Real Estate Appraisal Facts

Part of buying a home is getting a real estate appraisal. Unfortunately, the whole real estate transaction process is intentionally made confusing by lenders and sellers and unintentionally made confusing by lawyers, judges, and legislators with conflicting interests. For the average home buyer such simple terms as “appraiser” and “inspector” are synonymous. After all, the appraiser and the inspector are paid in a similar fashion, are scheduled in a similar fashion, and come out and apparently do the same things. However, they provide very different services and both are typically required aspects of real estate transactions. If you are not completely sure what an appraiser does, you need to study the appraisal facts before you go into any real estate deal.

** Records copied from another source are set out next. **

Relaxed structures: Hf3N

One point defect at a time was put into Hf3N: N vacancy; Ne interstitial. The perfect cell has 24 atoms. Its lattice was held, and the atoms relaxed.

A neutral N vacancy in Hf3N (P6322), 24-atom cell, relaxed in r2SCAN (our DFT code):
{"group": "R32", "cell": {"a": 9.635, "c": 15.558}, "sites": [["Hf", "18f", 0.1025, 0.2193, 0.7491], ["Hf", "18f", 0.1031, 0.2178, 0.4171], ["Hf", "18f", 0.1075, 0.222, 0.0831], ["N", "6c", 0, 0, 0.3329], ["N", "9e", 0, 0.3338, 0.5]]}

A neutral N vacancy in Hf3N (P6322), 24-atom cell, relaxed in PBEsol (VASP):
{"group": "R32", "cell": {"a": 9.543, "c": 15.447}, "sites": [["Hf", "18f", 0.1029, 0.2194, 0.7494], ["Hf", "18f", 0.1033, 0.2179, 0.4172], ["Hf", "18f", 0.1075, 0.2219, 0.0832], ["N", "6c", 0, 0, 0.3329], ["N", "9e", 0, 0.3338, 0.5]]}

A neutral Ne interstitial in Hf3N (P6322), 24-atom cell, relaxed in r2SCAN (our DFT code):
{"group": "R32", "cell": {"a": 9.635, "c": 15.558}, "sites": [["Hf", "18f", 0.0883, 0.5442, 0.5796], ["Hf", "18f", 0.1033, 0.5512, 0.2502], ["Hf", "18f", 0.1048, 0.5536, 0.9154], ["N", "9d", 0, 0.6658, 0], ["N", "9e", 0, 0.3285, 0.5], ["Ne", "3a", 0, 0, 0]]}

A neutral Ne interstitial in Hf3N (P6322), 24-atom cell, relaxed in PBEsol (VASP):
{"group": "R32", "cell": {"a": 9.543, "c": 15.447}, "sites": [["Hf", "18f", 0.0879, 0.5444, 0.5796], ["Hf", "18f", 0.1036, 0.5515, 0.2503], ["Hf", "18f", 0.1053, 0.5534, 0.9156], ["N", "9d", 0, 0.6653, 0], ["N", "9e", 0, 0.3282, 0.5], ["Ne", "3a", 0, 0, 0]]}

A real estate appraisal is one person’s opinion of your home value. However, that person is an expert in the field. Your banker will not issue you a home loan without an appraisal from an approved appraiser. The appraiser’s job, unlike the inspector’s, is to guess what your home is worth to buyers in your market.

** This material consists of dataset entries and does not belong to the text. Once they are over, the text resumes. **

127
Lattice="11.174 0 0 -5.587 9.677 0 0 0 27.5" pbc="T T F"
H 0.863 1.576 6
H 6.45 1.576 6
H 0.863 4.802 6
H 6.45 4.801 6
H 0.863 8.027 6
H 6.45 8.027 6
O 0.86 1.577 6.964
O 6.447 1.577 6.964
O 3.672 3.197 6.997
O 9.259 3.197 6.997
O 0.86 4.803 6.964
O 6.447 4.803 6.964
O -1.915 6.423 6.997
O 3.672 6.423 6.997
O 0.86 8.028 6.964
O 6.447 8.029 6.964
O -1.915 9.648 6.997
O 3.672 9.649 6.997
Zn 4.475 1.585 7.592
Zn 10.062 1.585 7.592
Zn 1.898 3.19 7.625
Zn 7.486 3.19 7.625
Zn -1.112 4.81 7.592
Zn 4.475 4.81 7.592
Zn -3.689 6.416 7.625
Zn 1.899 6.416 7.625
Zn -1.112 8.036 7.592
Zn 4.475 8.036 7.592
Zn -3.689 9.642 7.625
Zn 1.898 9.642 7.625
O 4.606 1.587 9.586
O 10.193 1.587 9.586
O 1.751 3.179 9.559
O 7.339 3.179 9.559
O -0.981 4.812 9.586
O 4.606 4.812 9.586
O 1.752 6.405 9.559
O 7.339 6.405 9.559
O -0.981 8.038 9.586
O 4.606 8.038 9.586
O -3.836 9.63 9.559
O 1.751 9.63 9.559
Zn 3.638 3.2 10.166
Zn 9.225 3.2 10.166
Zn -1.949 6.425 10.166
Zn 3.638 6.425 10.166
Zn -1.949 9.651 10.166
Zn 3.638 9.651 10.166
Zn 0.864 1.565 10.272
Zn 6.451 1.565 10.272
Zn 0.864 4.791 10.272
Zn 6.451 4.79 10.272
Zn 0.864 8.016 10.272
Zn 6.451 8.016 10.272
O 3.576 3.178 12.126
O 9.179 3.204 12.133
O 3.599 6.418 12.122
O -1.995 9.634 12.133
O 3.576 9.66 12.125
O 0.89 1.572 12.23
O 6.476 1.577 12.23
O 0.897 4.794 12.229
O 6.451 4.768 12.215
O -2 6.419 12.165
O 0.897 8.032 12.229
O 6.452 8.059 12.214
Zn 4.562 1.579 12.691
Zn 10.149 1.582 12.69
Zn -1.001 4.785 12.693
Zn 4.537 4.79 12.691
Zn 4.537 8.047 12.689
Zn -1.001 8.053 12.693
Zn 1.796 6.413 12.948
Zn 7.286 6.413 12.853
Zn 1.785 3.178 12.974
Zn 7.377 3.18 12.969
Zn -3.798 9.646 12.97
Zn 1.785 9.649 12.974
O 4.546 1.553 14.613
O 10.135 1.607 14.611
O 4.518 4.778 14.612
O 4.518 8.058 14.61
O -1.005 4.845 14.657
O -1.006 7.991 14.658
Zn -2.012 6.418 14.908
O 1.837 6.415 14.919
O 7.284 6.414 14.856
O 1.804 3.17 14.976
O 7.417 3.21 14.962
O -3.758 9.619 14.964
O 1.804 9.66 14.975
Zn 9.309 -0.001 15.34
Zn 3.722 3.16 15.343
Zn 3.744 6.418 15.308
Zn -1.854 3.21 15.357
Zn -1.854 9.626 15.358
Zn 0.689 1.579 15.592
Zn 6.277 1.576 15.592
Zn 0.75 4.811 15.613
Zn 6.249 4.783 15.575
Zn 0.75 8.021 15.613
Zn 6.248 8.049 15.576
O 10.913 0.01 16.685
O 5.332 3.15 16.684
O -0.323 3.235 16.715
O 5.348 6.421 16.674
O -0.321 9.603 16.715
O 0.3 6.421 17.013
H 3.269 4.794 17.312
H 3.176 8.069 17.277
H -0.567 6.423 17.433
H 5.15 3.172 17.628
H 5.137 6.428 17.612
H 5.142 9.666 17.628
H -0.431 3.253 17.67
H -0.426 9.588 17.67
H 1.985 3.853 18.09
C 2.637 4.725 18.205
C 2.636 8.086 18.231
H 1.994 8.973 18.235
Ga 1.61 6.403 18.551
H 3.312 4.517 19.043
H 3.394 8.227 19.01
H -0.335 5.536 20.025
C 0.36 6.379 20.087
H -0.234 7.296 20.146
H 0.893 6.281 21.036

A slab (C3GaH21O54Zn48), relaxed in r2SCAN+rVV10 with the first 54 atoms held:
127
Lattice="11.174 0 0 -5.587 9.677 0 0 0 27.5" pbc="T T F"
H 0.863 1.576 6
H 6.45 1.576 6
H 0.863 4.802 6
H 6.45 4.802 6
H 0.863 8.027 6
H 6.45 8.027 6
O 0.86 1.577 6.964
O 6.447 1.577 6.964
O 3.672 3.197 6.997
O 9.259 3.197 6.997
O 0.86 4.803 6.964
O 6.447 4.803 6.964
O -1.915 6.423 6.997
O 3.672 6.423 6.997
O 0.86 8.028 6.964
O 6.447 8.029 6.964
O -1.915 9.648 6.997
O 3.672 9.648 6.997
Zn 4.475 1.585 7.592
Zn 10.062 1.585 7.592
Zn 1.898 3.19 7.626
Zn 7.486 3.19 7.626
Zn -1.112 4.81 7.592
Zn 4.475 4.81 7.592
Zn -3.688 6.416 7.626
Zn 1.898 6.416 7.626
Zn -1.112 8.036 7.592
Zn 4.475 8.036 7.592
Zn -3.688 9.642 7.626
Zn 1.898 9.642 7.626
O 4.606 1.587 9.586
O 10.193 1.587 9.586
O 1.752 3.179 9.559
O 7.339 3.179 9.559
O -0.981 4.812 9.586
O 4.606 4.812 9.586
O 1.752 6.405 9.559
O 7.339 6.405 9.559
O -0.981 8.038 9.586
O 4.606 8.038 9.586
O -3.836 9.63 9.559
O 1.752 9.63 9.559
Zn 3.638 3.2 10.166
Zn 9.225 3.2 10.166
Zn -1.949 6.425 10.166
Zn 3.638 6.425 10.166
Zn -1.949 9.651 10.166
Zn 3.638 9.651 10.166
Zn 0.864 1.565 10.272
Zn 6.451 1.565 10.272
Zn 0.864 4.791 10.272
Zn 6.451 4.79 10.272
Zn 0.864 8.016 10.272
Zn 6.451 8.016 10.272
O 3.583 3.179 12.126
O 9.179 3.2 12.13
O -1.975 6.427 12.119
O 3.61 6.4 12.128
O -2.02 9.636 12.115
O 3.566 9.637 12.142
O 0.867 1.584 12.226
O 6.482 1.578 12.246
O 0.891 4.783 12.223
O 6.474 4.818 12.234
O 0.897 8.024 12.239
O 6.452 8.042 12.217
Zn 4.546 1.561 12.677
Zn 10.134 1.574 12.695
Zn -1.018 4.812 12.693
Zn 4.554 4.778 12.7
Zn -1.027 8.05 12.693
Zn 4.549 8.029 12.707
Zn 7.381 3.209 12.927
Zn 1.8 6.389 12.918
Zn 7.393 6.453 12.903
Zn -3.822 9.65 12.948
Zn 1.785 3.176 12.972
Zn 1.772 9.635 12.978
O 4.543 1.499 14.59
O 10.052 1.571 14.621
O 4.563 4.707 14.639
O -1.043 4.83 14.618
O 4.497 8.005 14.635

The reason your banker insists on an appraisal is that you cannot be trusted to purchase a home for no more than what it is worth to other buyers. Your banker needs to see that if you fail to make your payments, the bank will be able to recover most of the loan through the sale of the property.

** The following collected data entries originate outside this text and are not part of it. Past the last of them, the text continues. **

Cu -6.286 3.643 7.171
Cu -7.531 5.791 7.151
Cu -3.781 -0.777 7.289
Cu -2.544 1.433 7.303
Cu -5.061 1.475 7.271
Cu -8.774 3.595 7.323
O -4.976 2.248 9.137
O -3.739 -1.051 9.243
O -2.76 1.8 9.255
O -8.471 3.848 9.324
C -3.84 2.261 9.742
C -9.113 4.826 9.835
H -7.274 1.824 10.833
H -1.994 -0.202 10.985
C -3.774 2.96 11.083
C -2.456 -1.186 11.203
H -5.569 0.079 11.547
H -4.789 2.998 11.511
H -6.893 4.301 11.562
H -3.402 -0.947 11.722
C -2.764 2.365 12.064
C -7.83 4.537 12.1
H -3.086 1.346 12.343
H -8.301 3.57 12.355
H -0.749 -0.254 13.092
H -5.969 2.012 13.077
C -6.374 1.016 13.336
C -7.536 5.336 13.373
H -2.205 -0.909 13.838
H -3.591 3.384 13.79
H -4.489 0.116 13.914
H -5.716 4.33 13.984
C -5.471 0.348 14.375
C -6.687 4.628 14.426
H -2.131 1.552 14.664
H -7.183 3.689 14.738
H -4.778 2.158 15.337
H -9.709 4.262 15.331
C -5.25 1.199 15.626
C -6.441 5.511 15.65
H -6.234 1.469 16.061
H -7.418 5.832 16.065
H -3.422 0.226 16.263
H -4.648 4.517 16.345
C -4.398 0.52 16.699
C -5.625 4.842 16.754
H -4.885 -0.424 17.014
H -6.138 3.918 17.085
H -3.657 2.339 17.604
H -8.652 4.495 17.627
C -4.161 1.406 17.922
C -9.167 3.572 17.959
H -5.139 1.72 18.337
H -6.369 6.084 18.362
H -2.362 0.417 18.617
H -7.382 2.579 18.679
C -3.34 0.74 19.026
C -8.36 2.916 19.079
H -3.849 -0.187 19.357
H -5.102 4.178 19.416
H -2.597 2.575 19.9
H -7.607 4.754 19.938
C -3.112 1.652 20.232
C -8.128 3.837 20.275
H -4.093 1.982 20.627
H -9.107 4.176 20.668
H -1.32 0.686 20.974
H -6.343 2.862 21.019
C -2.31 1.003 21.36
C -7.33 3.188 21.406
H -2.816 0.075 21.687
H -7.843 2.264 21.735
H -5.385 0.674 22.229
H -6.617 5.035 22.27
C -2.112 1.928 22.563
C -7.124 4.112 22.607
H -3.103 2.243 22.941
H -8.111 4.432 22.989
H -4.09 -1.203 23.356
H -5.326 3.152 23.39
C -1.314 1.29 23.7
C -6.323 3.468 23.739
H -1.824 0.394 24.091
H -6.835 2.573 24.129
H -4.951 -0.189 24.538
H -6.178 4.166 24.579

A slab (26 C, 28 Cu, 50 H and 4 O atoms), relaxed in rev-vdW-DF2 with the first 14 atoms held:
108
Lattice="-6.2938 6.5407 0 -3.7763 -2.1802 0 0 0 42" pbc="T T F"
Cu -3.776 -0.727 1
Cu -1.259 -0.727 1
Cu -5.035 1.453 1
Cu -2.518 1.453 1
Cu -8.811 3.634 1
Cu -6.294 3.634 1
Cu -3.776 3.634 1
Cu -2.518 -1.453 3.055
Cu -6.294 0.727 3.055
Cu -3.776 0.727 3.055
Cu -1.259 0.727 3.055
Cu -7.553 2.907 3.055
Cu -5.035 2.907 3.055
Cu -6.294 5.087 3.055
Cu -5.053 -0.006 5.134
Cu -2.518 0.009 5.133
Cu -7.538 4.346 5.132
Cu -6.289 6.524 5.131
Cu -6.315 2.197 5.19
Cu -3.766 2.187 5.151
Cu -5.026 4.338 5.223
Cu -3.817 -0.72 7.148
Cu -5.026 1.445 7.138
Cu -8.797 3.638 7.182
Cu -7.532 5.815 7.157
Cu -2.504 1.431 7.282
Cu -3.722 3.634 7.334
Cu -6.235 3.643 7.367
O -8.44 4.914 8.819
O -2.968 1.198 9.231
O -3.682 3.344 9.327
O -6.492 3.981 9.456
C -7.625 4.45 9.731
C -3.591 2.162 9.799
H -5.412 2.026 10.811
H -9.252 4.642 11.039
C -4.35 1.864 11.078
C -8.167 4.505 11.136
H -4.215 0.802 11.339
H -1.324 0.041 11.46
H -7.98 3.53 11.615
H -3.88 3.813 11.836
C -7.607 5.629 12.023
C -3.979 2.79 12.238
H -6.56 5.409 12.287
H -2.984 2.513 12.634
H -5.99 3.095 12.949
H -3.189 -0.494 12.996
C -2.157 -0.765 13.289
C -5.009 2.796 13.366
H -1.498 1.236 13.794
H -5.148 1.77 13.76
H -8.534 4.789 13.788
H -8.233 2.57 14.093
C -1.639 0.259 14.296
C -4.63 3.737 14.507
H -0.639 -0.046 14.658
H -3.659 3.422 14.937
H -3.573 0.764 15.11
H -6.645 4.136 15.187
C -2.584 0.434 15.483
C -5.674 3.828 15.62
H -2.758 -0.552 15.958
H -5.678 0.223 16.074
H -5.843 2.822 16.053
H -8.887 3.624 16.291
C -2.095 1.419 16.544
C -5.282 4.802 16.732
H -1.12 1.08 16.944
H -8.085 2.314 17.161
H -4.06 1.929 17.288
H -7.287 5.235 17.425
C -3.085 1.593 17.693
C -6.316 4.918 17.852
H -3.28 0.606 18.157
H -6.207 1.382 18.313
H -6.495 3.917 18.293
H -3.205 -1.831 18.52
C -2.624 2.572 18.772
C -5.907 5.89 18.96
H -5.43 0.056 19.184
H -8.714 3.388 19.388
H -4.602 3.064 19.498
H -1.612 -0.195 19.653
C -3.631 2.726 19.91
C -6.94 6.014 20.08
H -3.828 1.732 20.356
H -7.131 5.012 20.51
H -6.784 2.511 20.57
H -3.816 -0.745 20.772
C -6.962 1.51 21.008
C -4.005 -1.751 21.198
H -5.986 1.181 21.412
H -9.333 4.458 21.622
H -5.166 4.138 21.739
H -2.224 0.88 21.892
C -4.195 3.807 22.15
C -1.263 0.541 22.319
H -4.377 2.802 22.573
H -1.458 -0.466 22.732
H -7.346 3.589 22.877
H -4.442 0.321 23.076
C -7.534 2.574 23.266
C -4.62 -0.701 23.45
H -6.603 2.227 23.742
H -3.688 -1.043 23.927
H -8.304 2.653 24.05
H -1.619 1.539 24.23

A slab (26 C, 28 Cu, 50 H and 4 O atoms), relaxed in rev-vdW-DF2 with the first 14 atoms held:
108
Lattice="-6.2938 6.5407 0 -3.7763 -2.1802 0 0 0 42" pbc="T T F"
Cu -3.776 -0.727 1
Cu -1.259 -0.727 1
Cu -5.035 1.453 1
Cu -2.518 1.453 1
Cu -8.811 3.634 1
Cu -6.294 3.634 1
Cu -3.776 3.634 1
Cu -2.518 -1.453 3.055
Cu -6.294 0.727 3.055
Cu -3.776 0.727 3.055
Cu -1.259 0.727 3.055
Cu -7.553 2.907 3.055
Cu -5.035 2.907 3.055
Cu -6.294 5.087 3.055
Cu -3.776 -2.165 5.128
Cu -5.026 4.332 5.146
Cu -7.533 4.354 5.127
Cu -5.031 -0.017 5.181
Cu -2.529 0.01 5.156
Cu -6.306 2.188 5.192
Cu -3.757 2.188 5.168
Cu -8.799 3.643 7.112
Cu -5.028 1.456 7.164
Cu -7.542 5.802 7.153
Cu -3.748 -0.77 7.293
Cu -2.502 1.439 7.273
Cu -3.767 3.632 7.307
Cu -6.29 3.655 7.299
O -2.767 1.345 9.219
O -6.162 4.374 9.197
O -3.617 -0.756 9.295
O -3.941 3.934 9.275
C -3.317 0.367 9.826
C -5.017 4.39 9.78
H -8.303 3.909 10.875
C -4.917 5.082 11.124
C -3.628 0.594 11.288
H -3.709 1.683 11.424
H -4.604 0.138 11.52
H -5.932 5.222 11.53
H -6.801 1.999 11.639
H -1.544 0.17 11.744
C -7.764 2.223 12.133
C -2.535 0.043 12.221
H -2.679 -1.041 12.362
H -4.424 3.432 12.434
H -7.048 4.027 13.09
H -2.315 1.831 13.404
C -7.531 3.075 13.382
C -2.542 0.761 13.57
H -8.507 3.355 13.826
H -3.563 0.731 14
H -5.709 2.084 14.009
H -0.549 0.111 14.112
C -6.68 2.386 14.451
C -1.552 0.184 14.58
H -1.846 -0.852 14.834
H -7.175 1.447 14.767
H -5.927 4.2 15.36
H -4.864 -0.15 15.606
C -6.428 3.265 15.677
C -1.448 1.015 15.858
H -7.402 3.575 16.106
H -2.459 1.152 16.29
H -4.617 2.283 16.344
H -9.606 4.563 16.465
C -5.595 2.591 16.767
C -0.531 0.399 16.913
H -6.094 1.656 17.088
H -7.222 5.95 17.211
H -4.859 4.42 17.661
H -3.699 0.067 17.859
C -5.359 3.486 17.984
C -4.137 -0.906 18.153
H -6.339 3.799 18.398
H -5.135 -0.672 18.575
H -3.552 2.52 18.681
H -8.572 4.743 18.813
C -4.536 2.827 19.09
C -3.271 -1.545 19.237
H -5.035 1.893 19.413
H -6.238 6.213 19.546
H -7.602 2.49 19.976
H -2.622 0.304 20.156
C -4.319 3.733 20.302
C -3.084 -0.654 20.464
H -5.305 4.038 20.706
H -4.079 -0.391 20.876
H -6.278 0.622 21.023
H -7.534 4.989 21.157
C -3.497 3.09 21.418
C -8.532 5.247 21.564
H -3.98 2.146 21.735
H -8.991 4.286 21.868
H -6.617 2.766 22.305
H -1.615 0.56 22.482
C -7.09 1.821 22.631
C -2.066 -0.401 22.793
H -4.309 4.281 23.025
H -3.064 -0.148 23.199
H -5.252 0.92 23.389
H -6.501 5.254 23.516
C -6.259 1.191 23.749
C -7.508 5.504 23.891
H -2.957 2.451 24.127
H -7.964 4.57 24.259
H -6.136 1.881 24.599
H -1.092 -0.361 24.752

A slab (13 C, 16 Cu, 25 H and 2 O atoms), relaxed in rev-vdW-DF2 with the first 8 atoms held:
56
Lattice="-2.5175 4.3604 0 -3.7763 -2.1802 0 0 0 42" pbc="T T F"
Cu -3.776 -0.727 1
Cu -1.259 -0.727 1
Cu -5.035 1.453 1
Cu -2.518 1.453 1
Cu -2.517 -1.454 3.055
Cu -3.776 0.727 3.055
Cu -1.259 0.727 3.055
Cu -2.517 2.907 3.055
Cu -3.753 -2.153 5.137
Cu -3.749 2.185 5.119
Cu -5.018 -0.015 5.182
Cu -2.519 0.017 5.154
Cu -1.228 -0.706 7.134
Cu -5.01 1.474 7.152
Cu -3.74 -0.734 7.326
Cu -2.514 1.49 7.265
O -2.747 1.469 9.23
O -3.39 -0.704 9.311
C -2.988 0.38 9.854
C -2.71 0.374 11.345
H -1.643 0.089 11.436
H -2.452 2.509 11.422
H -3.295 -0.435 11.815
C -2.945 1.724 12.024
H -4.027 1.955 12.006
H -1.337 1.575 13.463
C -2.426 1.775 13.46
H -2.285 3.93 13.494
H -2.884 0.964 14.062
C -2.697 3.121 14.131
H -3.79 3.296 14.172
H -3.312 -1.132 15.533
H -4.79 0.918 15.492
C -2.11 3.247 15.536
C -3.671 -1.947 16.193
H -2.5 2.43 16.175
H -0.992 0.367 16.266
H -4.465 2.455 17.501
H -3.018 0.38 17.572
C -5.563 2.577 17.577
C -3.361 -0.441 18.233
H -5.911 1.757 18.236
H -4.459 -0.322 18.317
H -1.628 -0.395 19.528
C -2.725 -0.277 19.613
H -2.685 1.887 19.633
H -3.066 -1.101 20.27
C -3.04 1.061 20.281
H -4.137 1.187 20.354
H -1.324 1.068 21.592
C -2.418 1.205 21.67
H -2.357 3.385 21.711
H -2.781 0.384 22.316
C -2.721 2.548 22.33
H -3.806 2.688 22.467
H -2.243 2.631 23.319

A slab (13 C, 16 Cu, 25 H and 2 O atoms), relaxed in rev-vdW-DF2 with the first 8 atoms held:
56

This helps explain why the appraiser must be approved by the banker. Some banks have their own appraisers, others have contracts with independent appraisers, and many simply have a list of local, approved appraisers. Hopefully, you and the bank can agree on one. If not, a core real estate appraisal fact is that you won’t get your loan.

Real estate appraisals are typically done by taking into account unique traits of your home and homes nearby that have recently been sold. This is a general starting place for the appraised value of your home, but the appraiser will write a detailed report about the local market and any features of the property being appraised that may make it worth more or less than homes nearby that have recently been sold. Expectations about how long the property would typically take to sell in the local market will also be included.